I gather that they use very low-grade components as their policy – usually soldered into place in one unit rather than clipped or screwed, so you can’t even easily replace a faulty part yourself.
To be honest (even though this particular company sell a lot of expensive laptops too, not necessarily much better), I think laptops are one of those things where people have an unrealistic idea of what they should cost, and so manufacturers cut all manner of corners and ‘build down’ to achieve those prices. We accept that a decent mid-range smartphone will be about £400-£600, yet we expect £250-£400 to buy a perfectly good reliable laptop – with so many more components and materials and far more processing power.

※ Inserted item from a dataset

Q: What does r2SCAN+rVV10 give for Br$_6$Hg$_2$KLi (R$\bar{3}$, rhombohedral)?
A: The V/N is 31.4 Å^3/atom.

Re the foil, I’ve noticed more places offering ‘strong foil’ as an option now - obviously considerably more expensive than the basic ones. I wonder if that’s the industry-wide euphemistic code for ‘foil that actually does the job of foil’? Who on earth is using foil just for wrapping sandwiches or whatever these days, when a tupperware box does the job much better and is so much less wasteful? Even cling film – environmental horror that it may be – will keep the food airtight; but foil as a first choice for wrapping food in???!